Thank you @dragz for trying out the beta release and reporting this back!!!

The key parts from this report is that kubespawner 7.0.0b2 in z2jh 4.0.0-beta.2 resulted in...

[W 2024-10-03 10:50:38.346 JupyterHub spawner:3138] Using legacy pvc claim-abc000-40uit-2eno for abc000@uit.no
[I 2024-10-03 10:50:38.347 JupyterHub spawner:2940] Attempting to create pvc claim-abc000-40uit-2eno, with timeout 3
[I 2024-10-03 10:50:38.367 JupyterHub spawner:2956] PVC claim-abc000-40uit-2eno already exists, so did not create new pvc.
2024-10-03T10:50:38.416759Z [Warning] 0/1 nodes are available: persistentvolumeclaim "claim-abc000-uit-no---1ea1e26d" not found.

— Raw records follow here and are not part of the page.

Calculated properties

Calculations on a (101) slab of Hf-Pd-Cu compound Hf2PdCu2 [No. 127] (t_film = 12.3 Å) with vdW-DF3-opt2 yield a density of states within about 0.2 eV of the Fermi energy of 0.833 states/eV per atom.

Calculations on a (10-11) slab of Pt-Ag compound Pt7Ag6 [No. 166] (t_film = 4.5 Å) with HISS yield a density of states within about 0.2 eV of the Fermi energy of 0.412 states/eV per atom.

With DFT (PBEsol), we obtain for a (11-20) slab of Ta-W-Mo-Al compound TaWMo4Al2 [No. 166] (t_film = 6.6 Å) a density of states within about 0.2 eV of the Fermi energy of 1.014 states/eV per atom.

With DFT (r2SCAN), we obtain for WC-type ZrSe a density of states within about 0.2 eV of the Fermi energy of 0.099 states/eV per atom.

With AM05, we obtain for the Hf2CN (110) surface [No. 129] (t_film = 4.6 Å) (remark: doubtful) a density of states within about 0.2 eV of the Fermi energy of 0.255 states/eV per atom.

Calculations on a (100) slab of Sr-Zn-Al compound Sr6Zn5Al [No. 65] (t_film = 8.1 Å) with DFT (r2SCAN) yield a density of states within about 0.2 eV of the Fermi energy of 0.893 states/eV per atom.

Calculations on GeSSe [No. 25] with rVV10 (remark: doubtful: it relaxed to a cell whose proportions differ from the given one's by over 8%) yield a density of states within about 0.2 eV of the Fermi energy of 0.147 states/eV per atom, a GH of 10.99 GPa, a Young's modulus E in the Hill approximation of 29.29 GPa and a Voigt-Reuss-Hill Poisson ratio ν_VRH of 0.332.

With DFT (PBEsol), we obtain for the (100) surface of Au8Ga3Sn2 [C2/m] (13.4 Å film) (remark: doubtful) a density of states within about 0.2 eV of the Fermi energy of 0.385 states/eV per atom.

Calculations on a film, in (110) orientation, of La-Pt compound LaPt (t ≈ 13 Å, outermost La atoms replaced with Sm) with DFT (r2SCAN) yield a density of states within about 0.2 eV of the Fermi energy of 0.903 states/eV per atom, a spin polarisation near the Fermi level of 41.16 % and a maximum site-projected spin moment of 5.599 μ_B.

Calculations on the Ta-Fe-Pt compound TaFePt2 [No. 139] with DFT (PBEsol) yield a density of states within about 0.2 eV of the Fermi energy of 0.620 states/eV per atom, a ⟨vF⟩ of 3.562 10⁵ m/s, a spin polarisation near the Fermi level of -48.88 %, a GH of 131.3 GPa, a Young's modulus E in the Hill approximation of 337.9 GPa and a C11 of 356.1 GPa.

With r²SCAN+rVV10, we obtain for PbTe3 (lead telluride) [No. 129] a density of states within about 0.2 eV of the Fermi energy of 0.466 states/eV per atom.

Calculations on NiHfAs2 [P4/nmm] with r²SCAN+rVV10 yield a density of states within about 0.2 eV of the Fermi energy of 0.462 states/eV per atom.

With hybrid DFT (HSE06), we obtain for a (101) slab of Ti-Ru-Cu compound Ti5Ru4Cu [No. 83] (t_film = 11.1 Å) a density of states within about 0.2 eV of the Fermi energy of 0.511 states/eV per atom.

With hybrid DFT (HSE06), we obtain for a (100) slab of ZrTi3Ge2 (zirconium titanium germanide) [No. 107] (t_film = 7.4 Å) a density of states within about 0.2 eV of the Fermi energy of 0.878 states/eV per atom.

With r²SCAN+SOC, we obtain for a (11-20) slab of Ba-Rh-Cu compound BaRhCu2 [No. 160] (t_film = 4.3 Å) a density of states within about 0.2 eV of the Fermi energy of 0.568 states/eV per atom.

With mBEEF, we obtain for a (110) slab of Mg-Pd-Au compound Mg4Pd5Au [No. 123] (t_film = 9.1 Å) (remark: doubtful) a density of states within about 0.2 eV of the Fermi energy of 0.360 states/eV per atom.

@minrk it seems from this that kubespawner was smart and concluded it should re-use the old PVC, but that it at the same time failed to do so.

consideRatio commented 1 month ago

Note from the default values of z2jh, we have this btw @minrk, so we have explicit and defaults overriding the kubespawner defaults.

  storage:
    type: dynamic
    extraLabels: {}
    extraVolumes: []
    extraVolumeMounts: []
    static:
      pvcName:
      subPath: "{username}"
    capacity: 10Gi
    homeMountPath: /home/jovyan
    dynamic:
      storageClass:
      pvcNameTemplate: claim-{username}{servername}
      volumeNameTemplate: volume-{username}{servername}
      storageAccessModes: [ReadWriteOnce]
      subPath:
minrk commented 1 month ago

pvcNameTemplate should probably be removed, since that's already the default. volumeNameTemplate doesn't match the kubespawner default, so it should still be defined. But where we have {username}{servername}, we should replace it with {user_server} (which is identical in escape scheme).

I'll investigate the tests to see why they don't cover this case, I thought they did.

minrk commented 1 month ago

(unless pvcNameTemplate is consumed in the chart, which I suspect it actually is. In that case, it should stay and be updated to {user_server})

minrk commented 1 month ago

I think I understand it now, the chart actually defines the volume:pvc mount, so even though the pvc itself is correct, the volume mount points to the pvc name that doesn't exist. Fortunately, the updated templates address this, because there is a {pvc_name} field that resolves directly to spawner.pvc_name, however that may be resolved.

consideRatio commented 1 month ago

Thank you @minrk!! @dragz could you try if this resolved things for you by using the latest development release of the chart?

It will be listed soon at https://hub.jupyter.org/helm-chart/#development-releases-jupyterhub

It is version 4.0.0-beta.2.git.6792.hc3e818e9

dragz commented 1 month ago

Yes, this fixed the issue. Home dir is now found and mounted correctly.

(I'm impressed with the speed here)

consideRatio commented 1 month ago

Thank you for testing, reporting, and verifying the attempted fix @dragz!!

4.0.0-beta.3 released for this fix btw